LONDON (AFP) - Hundreds gathered for a memorial service for Alan Henning, the British hostage beheaded by the Islamic State in Iraq and Syria (ISIS) terror group, celebrating the aid volunteer as a hero on Sunday.
Friends and family, including his widow Barbara and teenage children Adam and Lucy, attended the ceremony at the Muslim Heritage Centre in Manchester, northwest England.
The 47-year-old taxi driver had travelled to Syria to help Muslim colleagues deliver aid in a convoy. He was kidnapped shortly after crossing the border and his murder was claimed by the ISIS group in a graphic video released on October 3.
Majid Freeman, from the English city of Leicester, travelled to Syria with Henning on two aid convoys, including the December trip on which he was captured.
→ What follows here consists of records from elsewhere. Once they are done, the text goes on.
Simulation summary

Calculations on a freestanding sheet of GaN with DFT (r2SCAN) yield a valence band maximum below the vacuum level of 5.5 eV.

With DFT (LDA), we obtain for a (0001)-cut slab of Ni (~12 Å thick) a calculated energy gap of 0.0 eV.

Calculations on Ti2C (I41/amd) with DFT-PBEsol yield a lattice parameter a of 6.048 Å and a c of 8.534 Å.

Calculations on SrCa2F6 (P-3m1) with DFT (r2SCAN) yield a formation enthalpy of -4.2 eV atom⁻¹.

With r²SCAN+D4, we obtain for a freestanding sheet of InSb3Se2Te4 (Pm) (1L) (remark: doubtful) a valence band maximum below the vacuum level of 4.9 eV.

With hybrid DFT (HSE06), we obtain for a freestanding sheet of ZrTiP2Cl2 (Pm) (layer count 3) (remark: doubtful: the run may have ended in a false, metastable or unconverged electronic or spin state) a conduction band minimum below the vacuum level of 5.9 eV.

Calculations on the (001) facet of anticotunnite Na2S (film 4.2 angstroms in thickness) with DFT-PBE yield a valence band maximum below the vacuum level of 3.1 eV.

Calculations on a Nb-on-Ta substitution (Nb_Ta) in TaSnSe4 (P-3m1) (with 25% niobium) with PBE+D3(BJ) yield a lattice parameter a of 3.583 Å, a c of 24.55 Å, an average distance from the dopant site to its 6 nearest neighbors of 2.626 Å and a change in cell volume per atom of 0.140 %.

"He went to Syria to help at a time when the whole international community had abandoned them," Freeman told well-wishers at the memorial service.
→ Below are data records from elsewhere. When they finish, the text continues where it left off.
Calculations on the (110) cubic HfCu surface in Pm-3m (d_slab = 11.3 Å) with DFT (PBEsol) yield a mean density of states in a window of roughly ±0.2 eV centred on EF of 1.325 states/eV per atom.

With DFT (LDA), we obtain for a (100)-oriented slab of NbAl3 (thickness of about 8 Å, with substitution of the outermost Al by Ga) a mean density of states in a window of roughly ±0.2 eV centred on EF of 0.668 states/eV per atom.

Calculations on a (010)-oriented slab of TiAl2 (approximately 12 Å thick) with DFT (r2SCAN) yield a mean density of states in a window of roughly ±0.2 eV centred on EF of 0.427 states/eV per atom.

Calculations on the (001) MnP-type NiSi surface (d_slab = 5.6 Å) with DFT (PBEsol) yield a mean density of states in a window of roughly ±0.2 eV centred on EF of 0.650 states/eV per atom.

With r²SCAN+rVV10, we obtain for the (10-10) hexagonal LaNiZn surface in P-62m (d_slab = 18.5 Å) a mean density of states in a window of roughly ±0.2 eV centred on EF of 0.719 states/eV per atom.

With DFT (LDA), we obtain for a two-dimensional crystal of trigonal YMoSe3 in P3m1 (1-layer) a mean density of states in a window of roughly ±0.2 eV centred on EF of 0.593 states/eV per atom, an electron spin polarization in an energy window around EF of 2.64 % and a maximum local spin moment of 0.877 Bohr magnetons.

Calculations on the (10-10) rhombohedral YTaC2 surface in R-3m (d_slab = 3.8 Å) with DFT (r2SCAN) yield a mean density of states in a window of roughly ±0.2 eV centred on EF of 0.669 states/eV per atom.

With DFT (r2SCAN), we obtain for monoclinic NbMo in P2/m a mean density of states in a window of roughly ±0.2 eV centred on EF of 0.585 states/eV per atom.

Calculations on the (001) orthorhombic Ag2CuAl2 surface in Immm (d_slab = 6.8 Å) with revPBE+D3(BJ) (remark: doubtful) yield a mean density of states in a window of roughly ±0.2 eV centred on EF of 0.554 states/eV per atom.

Calculations on trigonal SnGe5 in P3m1 with DFT (PBEsol) yield a mean density of states in a window of roughly ±0.2 eV centred on EF of 0.070 states/eV per atom.

Calculations on the (001) monoclinic Ni3Ga2Sb2 surface in C2/m (d_slab = 15.4 Å) with DFT (PBE) yield a mean density of states in a window of roughly ±0.2 eV centred on EF of 0.419 states/eV per atom.

With DFT (PBEsol), we obtain for the (100) tetragonal ZrCuSiP surface in P4/nmm (d_slab = 5.3 Å) a mean density of states in a window of roughly ±0.2 eV centred on EF of 0.689 states/eV per atom.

He recalled an incident when Henning had declined to join others on the convoy in paying for a hotel for the night, instead sleeping in an ambulance.
"I asked Alan why and he said 'I'm going to stay in my ambulance, I'm going to save that money and give that money to the people in Syria'. That is the kind of person Alan was," Freeman said.
His murder outraged the Muslim community in Britain, moderates and hardliners alike.
A memorial fund for his family has raised more than £25,000 (S$51,700). Henning was the fourth Western hostage murdered by ISIS militants since August.